Currently, one water management sub-district of the sponsoring Rio Grande Water Conservation District is on appeal with the Colorado Supreme Court, while five or six other sub-districts throughout the Valley are in various stages of development. Because it appears the state’s rules could be in place before the sub-districts, the state engineer’s office asked legislators like State Senator Gail Schwartz and State Representative Ed Vigil to carry legislation adding language to existing legislation that would give folks within a pending sub-district some protection when the bullets start flying.

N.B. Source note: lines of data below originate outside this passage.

First-principles data

According to PBE+D3(BJ), a neutral vacancy on the tungsten sublattice in Mo1 Te4 W1 (P21/m) (24-atom simulation cell) has an avg. 1NN radial relaxation around the defect (+ outward, − inward) of -0.004 angstrom and a maximum change in position of a host atom of 0.431 angstrom. At the PBEsol level, a neutral vacancy on the nitrogen sublattice (next to 2 Hf and 4 Zr) in Hf1 N3 Zr2 (P21/m) (24-atom simulation cell) shows an avg. 1NN radial relaxation around the defect (+ outward, − inward) of 0.051 angstrom and a maximum change in position of a host atom of 0.073 angstrom. At the PBEsol level, a neutral vacancy on the chromium sublattice in C2 Cr1 Mo1 (P-3m1) (36-atom simulation cell) shows an avg. 1NN radial relaxation around the defect (+ outward, − inward) of 0.069 angstrom and a maximum change in position of a host atom of 0.084 angstrom. At the PBE level, a neutral nickel-on-silicon antisite (4-fold site) in Co1 Ni1 Si4 (R-3m) (24-atom simulation cell) shows an avg. 1NN radial relaxation around the defect (+ outward, − inward) of 0.069 angstrom and a maximum change in position of a host atom of 0.071 angstrom. At the PBE level, a neutral copper-on-beryllium antisite in Be4 Cd1 Cu1 (F-43m) (24-atom simulation cell) shows an avg. 1NN radial relaxation around the defect (+ outward, − inward) of 0.032 angstrom and a maximum change in position of a host atom of 0.055 angstrom. At the PBEsol level, a neutral titanium-on-hafnium antisite in Hf2 O8 Sn1 Ti1 (Immm) (24-atom simulation cell) shows an avg. 1NN radial relaxation around the defect (+ outward, − inward) of -0.069 angstrom and a maximum change in position of a host atom of 0.097 angstrom. According to PBE, a neutral vacancy on the nitrogen sublattice (next to 3 Al and 1 Sc) in Al1 N2 Sc1 (P3m1) (36-atom simulation cell) has an avg. 1NN radial relaxation around the defect (+ outward, − inward) of 0.048 angstrom and a maximum change in position of a host atom of 0.110 angstrom. According to PBEsol, a neutral vacancy on the oxygen sublattice in Cu3 In1 O2 (R-3m) (24-atom simulation cell) has an avg. 1NN radial relaxation around the defect (+ outward, − inward) of -0.042 angstrom and a maximum change in position of a host atom of 1.135 angstrom.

amorphous InGaZnO4 (cooled at 270 K/ps), O atom (bonded to 2 In and 1 Ga; 3.87 Å from the defect) at an O vacancy holding one H (charge -1; as H on metal; the missing O was bonded to 2 In, 1 Ga and 1 Zn; nearest metals In at 1.9 Å, Ga at 1.9 Å, Zn at 2.0 Å, In at 2.7 Å and Ga at 3.6 Å); LAK on r2SCAN geometries (remark: such values missed their lab check; a learned potential made the glass; it may ionize in a larger cell; metals trap two of the electrons, and in HSE06 such forms are almost never as stable as charge +1); C_Q (e²qQ/h) of ¹⁷O 3.77 MHz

Computed values

1. clean amorphous InGaZnO4 surface, C atom (bonded to 3 H and C; C-C 1.53 Å; 0.6 Å above the adsorbate-free surface's top heavy atom) of intact adsorbed GaEt3, surface coverage 0.86 nm⁻²: PBEsol ΔSCF on r2SCAN+rVV10 geometries (remark: its lab check passed, but had no case like this; one small patch, and a learned potential made the glass; partly dissociated, with a bond stretched by over 18%; at best metastable, as a reacted form is lower) core-level C 1s binding energy (from the vacuum level of the adsorbate-free surface, calibrated to one measured line) 289.92 eV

“We are going to have a situation, I think, where we will have rules and regulations in place. Those rules and regulations are in draft form right now and the rules and regulations will go into effect May 2012,” Cotten said. “If those rules and regulations go into effect we will have sub-districts that are in court but not through the process, so those people in those sub-districts will be stuck … They could be caught in a position where they are going to be shut down and they don’t have any ability to apply for a substitute supply plan.” He said without an augmentation plan, those folks would have to shut their wells off. Cotten explained that the state has had legislation for nearly a decade that provides for temporary or emergency substitute water supply plans to be approved while an official augmentation plan is pending with the courts. “It allows somebody to go forward and do what they are planning on doing, replace their water, as they wait on the court case to get done,” Cotten explained. He said the statute in place right now provides for several different situations but does not specifically mention sub-districts because it was enacted before the Valley began developing water management sub-districts.